Do you have a typical writing day?
I really don’t have a typical writing day. Because I’m still in ‘Fair City’ I tend to do a lot of scribbling in dressing rooms, in time snatched between scenes. If I’m left to my own devices though, I find my best time to write is early morning, then I’d take a break, then spend the afternoon recapping over the morning’s work. I remember Marion Keyes saying she treats writing as much like a nine to five job as possible, and I guess that would be my dream…to write full time, then have the weekends to go mad!!
How do you feel about the editing process?
I have to say, I actually enjoy the editing process. I think it’s because you come to a point where you’re so close to the book that you can’t really see the wood for the trees. So I find myself going, ‘oh yeah, how did I miss that?’ an awful lot! A friend of mine said to me, all writing is really re-writing, and I know what she means. The discipline/motivation aspect of the job can be a lot tougher…as I’m inherently such a lazy cow. However, there’s nothing like a tight deadline to get the skids under you!!
How did you get published?
It is hard to get published, there’s no question about that. The book business works the opposite to the acting business, in that you get an agent first, and they hopefully sell the book for you. The theatre world is the exact opposite, in that an agent won’t touch you unless they’ve seen your work first. I was just very, very lucky in that I got a wonderful agent and it all went from there, really. In fact I did more celebrating when my agent said she’d take me on then I’d done in years!!! She got me a great publisher, Transworld and a fantastic editor, so I really feel blessed.
What are you working on at the moment?
At the moment, I’m roughly half way through my third book, which is called REMIND ME AGAIN WHY I NEED A MAN? due for publication in 2006. The next book I have out is called THE LAST OF THE GREAT ROMANTICS and it’s due out this September 05, so fingers crossed! I’m constantly amazed at how the book world is like the film world … they’re a full year ahead all the time.
What books are on your bedtime table?
My desert-island, all time favourite writer is Jane Austen, and about once a year, I’ll re- read all of my favourites, at the moment its ‘Sense and Sensibility.’ I just love her wry, gentle sense of humour and no one traces characters quite like Jane!!
I’m also dug into your (Sarah Webb’s) wonderful new novel, TAKE A CHANCE, which I love so much, I haven’t done a screed since I started it!! Definitely a stay-up-all-night-to-finish-it book!!! Not to mention that it’s full of Abba songs … essential reading for any diehard Abba fan like me!!
(Ah, thanks, Claudia!)
And any tips for other writers out there?

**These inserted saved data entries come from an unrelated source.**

First-principles data

[DFT-r2SCAN] tetragonal CuAu6 in P4/mmm, neutral point defect V_Au (8-fold site), 28 atoms/cell: density of states within about 0.4 eV of the Fermi level = 0.267 states/eV per atom
[HSE12] orthorhombic NiCoSi in Pnma: density of states within about 0.4 eV of the Fermi level = 0.428 states/eV per atom
[HSEsol] Nb3Co in Pm-3n: density of states within about 0.4 eV of the Fermi level = 0.585 states/eV per atom
[DFT-PBEsol] tetragonal In3Pd12W in P4/mmm, neutral point defect V_Pd (site 5 of 5), 32 atoms/cell: density of states within about 0.4 eV of the Fermi level = 0.512 states/eV per atom
[DFT-r2SCAN] monoclinic ZnIrSrO5 in C2/c, point defect Cu_Zn, substitution level 1/4: density of states within about 0.4 eV of the Fermi level = 0.265 states/eV per atom, spin polarisation near the Fermi level = 25.96 %, net spin moment of the cell = 10.69 μB, largest spin moment on one atom = 1.215 μB
[DFT-HSE06] tetragonal Pt12TaY3 in P4/mmm, neutral point defect Ta_Y (site 2 of 2), 32 atoms/cell: density of states within about 0.4 eV of the Fermi level = 0.223 states/eV per atom
[DFT-r2SCAN] tetragonal Sn2LaMg in I-42m, point defect Cd_Mg, substitution level 1/8: density of states within about 0.4 eV of the Fermi level = 0.283 states/eV per atom
[DFT-PBEsol] Pd4CoNi3Ge4 in I-42m: density of states within about 0.4 eV of the Fermi level = 0.296 states/eV per atom, energy of mixing from PdNiGe and PdCoGe in the P4/nmm structure = -17.64 meV/atom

ScPtPd2 (P4/mmm, tetragonal) / r²SCAN-L / volume: 16 Å³/atom
Ru3Rh2NiAl2 (P4/mmm, tetragonal) / PET-OMat-S (machine-learned potential) / elastic constant C44: 157.2 GPa / Poisson's ratio (Hill average): 0.276 / longitudinal speed of sound in a polycrystal: 6.200 km/s / transverse speed of sound in a polycrystal: 3.447 km/s / elastic Debye temperature: 481.2 K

DFT results

[PET-OMat-S (machine-learned potential)] trigonal Ge3Si2C3 (No. 156), (11-20) surface plane, 8.2-Å-thick slab: surface energy γ = 0.9 J m⁻²
[GGA-PBE] monoclinic RuNiSi2 (No. 4), (001) surface plane, 9.1-Å-thick slab (remark: doubtful: it includes the strain energy of another functional's geometry): surface energy γ = 1.8 J m⁻²
[GGA-PBE] VAlO3 (R-3), (0001) surface, 9.1 Å film (remark: doubtful: it includes the strain energy of another functional's geometry): surface energy γ = 1.6 J m⁻²
[PET-OMAD-S (machine-learned potential)] rock-salt PbSe (No. 225), (001) surface plane, 12.5-Å-thick slab: surface energy γ = 0.2 J m⁻²
[EAM (force field)] trigonal PdNi2 (No. 164), (11-20) surface plane, 3.9-Å-thick slab: surface energy γ = 1.9 J m⁻²
[MACE-MPA-0+D3(BJ) (machine-learned potential)] orthorhombic PbSiO4 (No. 31), (100) surface plane, 6.0-Å-thick slab: surface energy γ = 0.4 J m⁻²
[GGA-PBEsol] InGaAlAs3 (P3m1), (11-20) surface, 4.1 Å film: surface energy γ = 0.5 J m⁻²
[GGA-PBE] chalcopyrite MgSiP2 (I-42d), (110) surface, 16.2 Å film: surface energy γ = 0.8 J m⁻²
[rev-vdW-DF2] HfSnS4 (Imma), (110) surface, 5.1 Å film (remark: doubtful: it includes the strain energy of another functional's geometry): surface energy γ = 0.5 J m⁻²
[GGA-PBE] zinc-blende InN, (110) surface plane, 10.6-Å-thick slab (remark: doubtful: it includes the strain energy of another functional's geometry): surface energy γ = 1.3 J m⁻²
[GGA-PBEsol] CaO, (001) surface plane, 9.6-Å-thick slab: surface energy γ = 0.7 J m⁻²; vs lab value: CaO (Fm-3m): mean surface energy = 1.31 J/m² (heat of solution)
[revPBE] IrNiGe2 (Pmn21), (100) surface, 3.6 Å film (remark: doubtful: it includes the strain energy of another functional's geometry): surface energy γ = 1.2 J m⁻²
[GGA-PBEsol] trigonal Zn2SSe (No. 156), (11-20) surface plane, 5.8-Å-thick slab: surface energy γ = 0.4 J m⁻²
[MACE-MPA-0 (machine-learned potential)] Pb6SSe5 (C2/m), (010) surface, 19.7 Å film: surface energy γ = 0.3 J m⁻²
[r2SCAN+D3(BJ)] trigonal GaAlN2 (No. 156), (11-20) surface plane, 6.3-Å-thick slab (remark: doubtful: it includes the strain energy of another functional's geometry): surface energy γ = 2.4 J m⁻²
[PET-OMat-S (machine-learned potential)] ilmenite-type ZnSnO3 (No. 148), (0001) surface plane, 4.8-Å-thick slab: surface energy γ = 0.3 J m⁻²
[GGA-PBE] monoclinic Fe2Co2Ni (No. 12), (001) surface plane, 10.9-Å-thick slab: surface energy γ = 2.6 J m⁻²
[LDA] NaCrSe2 (R-3m), (11-20) surface, 7.6 Å film (remark: doubtful: it includes the strain energy of another functional's geometry): surface energy γ = 0.9 J m⁻²
[GGA-PBEsol] Hf2NiCu (Amm2), (010) surface, 6.4 Å film: surface energy γ = 2.1 J m⁻²
[r²SCAN] Si3C (R3m), (11-20) surface, 8.2 Å film: surface energy γ = 1.0 J m⁻²
[LDA] Ga5AsSb4 (Cm), (010) surface, 8.5 Å film (remark: doubtful: it includes the strain energy of another functional's geometry): surface energy γ = 0.7 J m⁻²
[PET-MAD-S 1.6 (machine-learned potential)] trigonal SnGe2SeTe2 (No. 156), (11-20) surface plane, 4.2-Å-thick slab: surface energy γ = 0.2 J m⁻²
[MACE-MPA-0 (machine-learned potential)] trigonal Si2CGe (No. 156), (11-20) surface plane, 10.4-Å-thick slab: surface energy γ = 0.6 J m⁻²
[MACE-MPA-0 (machine-learned potential)] FeCo2Ni2 (C2/m), (100) surface, 7.1 Å film: surface energy γ = 2.4 J m⁻²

The only tip that I would venture to give any other writer is … as the lovely Anita Notaro always says, there is no novelistic equivalent to going to the gym … you just have to knuckle down and do your 1,000 words every day. The worst thing you can do is put your work aside and say ‘ah sure I’ll come back to that when I have more time.’ You’ll never have more time. No time like the present. If I can do this, anyone can!